** Reading text **
********
Cleanup
  • 17 Jan 2025
  • Dark
    Light
  • PDF

Cleanup

  • Dark
    Light
  • PDF

Article summary

Overview

By using the Cleanup Feature, you can filter and clean your data, ensuring your model is trained on high-quality data. Enhance data quality by inspecting outliers with metrics such as similarity, darkness, and blurriness. This application allows you to:

  • Compare Similar Images: Easily identify and review images that are similar and avoid duplications, ensuring you have a diverse dataset.
  • Assess Blurriness or Sharpness: Detect and manage images that are blurry, helping maintain high visual quality.
  • Evaluate Darkness or Brightness Levels: Identify images with varying levels of darkness to ensure consistent lighting and visibility across your dataset.

Access the Cleanup Application

Get started with cleanup application by access the Cleanup tab from within the Dataset Browser to enhance data quality by inspecting outliers with metrics such as similarity, darkness, and blurriness.
********
** Task requirements **
Decide whether each statement agrees with the text on the Cleanup feature. For each one, write yes or no and quote the words of the text that settle it.
(a) Outliers can be inspected with a metric for blurriness.
(b) The Cleanup tab is reached from outside the Dataset Browser.
(c) Reviewing similar images is meant to help avoid duplications.

** Data provided **
********
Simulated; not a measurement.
{"formula": "YFe6Ga6", "space_group": "Immm", "property": "surface energy and work function", "of": {"face": "(0 1 0)", "terminations": ["YGa4, with Ga at 1.42 Å beneath it as cut", "Ga, with 6 Fe at 0.72 Å beneath it as cut"]}, "method": {"name": "r²SCAN on a slab", "program": "dft", "known_error": "In our r²SCAN tests on four faces of Fe and Ni, work functions were 0.25 to 1.0 eV too low, and Fe's mean surface energy matched measurement; other magnets' are untested."}, "notes": ["The slab was started in the crystal's magnetic order, and no other was tried at the face.", "The surface stress is rough: in our test on one face of a metal, it went from 0.8 to 1.9 N/m with the mesh and the thickness.", "The moments are sizes, for each element's outermost atoms, however deep those lie. Each is within a sphere whose radius is about 0.4 of its atom's shortest bond, so a change in that bond at the face changes the value by that alone.", "The cut breaks 27.8 Fe–Ga (2.53 to 2.63 Å), 16.2 Ga–Ga (2.84 to 3.17 Å), 13.9 Y–Fe (3.25 to 3.29 Å) and 2.3 Y–Ga (2.85 Å) bonds per nm², for the two new faces together.", "The slab's two sides differ, so its energy and stress are their means, and any pair of numbers is in the order of the terminations.", "The slab is bare and stoichiometric. A learned potential (PET-OMat) chose its cut and starting positions, from which r²SCAN relaxed it, with its middle held. A reconstruction may have been missed, and no other thickness was tried.", "The remaining notes are on the crystal's structure and ground state.", "r²SCAN can give a metal moments that are too large, or that the real one lacks, and can choose the wrong order."], "structure": {"cell": {"a": 5.009, "b": 8.553, "c": 8.627}, "sites": [["Y", "2a", 0, 0, 0], ["Fe", "4h", 0, 0.2579, 0.5], ["Fe", "8k", 0.25, 0.25, 0.25], ["Ga", "4g", 0, 0.3338, 0], ["Ga", "4i", 0, 0, 0.3459], ["Ga", "4j", 0.5, 0, 0.1884]], "relaxed_in": "r²SCAN", "starting_structure": "a calculated one from the Materials Project", "slab": {"atoms": 39, "thickness_A": 12.8, "surface_cell": {"a": 5.01, "b": 8.63, "gamma": 90.0}}}, "values": {"mean_surface_energy_J_per_m2": 1.6, "work_function_eV": [4.26, 4.68], "mean_tensile_surface_stress_averaged_over_directions_N_per_m": 2.0, "outer_atoms_move_out_from_slab_middle_A": [{"Ga": 0.0, "Y": 0.13}, {"Ga": 0.07}], "moment_within_spheres_of_topmost_atoms_μB": [{"Fe": 2.39}, {"Fe": 2.77}], "their_moment_within_spheres_in_the_crystal_μB": [{"Fe": 2.43}, {"Fe": 2.43}]}, "ground_state": {"method": "r²SCAN", "program": "dft", "energy_above_hull_meV_per_atom": 0, "magnetic_order": "ferromagnetic"}, "run_times": {"this_property": ["The learned potential PET-OMat, first guess at the structure, which DFT may not use (13 atoms): 8 s on 4 vCPUs (Intel Xeon).", "The learned potential PET-OMat, screening and relaxations of candidate slabs, 3 runs (at most 96 atoms): from 61 s (1 face) to 2.5 min (12 faces) on 16 vCPUs, summing to 4.6 min.", "r²SCAN relaxation in a fixed cell, 5 runs (spin-polarised, cell with vacuum): from 2.0 min (26 atoms, 64 k-points, 4 steps) to 9.2 min (78 atoms, 18 k-points, 5 steps) on 16 vCPUs (AMD EPYC), summing to 19 min.", "r²SCAN single point, 10 runs (spin-polarised): from 46 s (13 atoms, 11×11×11 k-mesh) to 13 min (78 atoms, 45 k-points, cell with vacuum) on 16 vCPUs (AMD EPYC), summing to 34 min.", "Together these used 15 vCPU-hours.", "These runs were for 5 cuts of its faces together."]}}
********
** Response **
(a) Yes: "inspecting outliers with metrics such as similarity, darkness, and blurriness"
(b) No: "the Cleanup tab from within the Dataset Browser"
(c) Yes: "identify and review images that are similar and avoid duplications"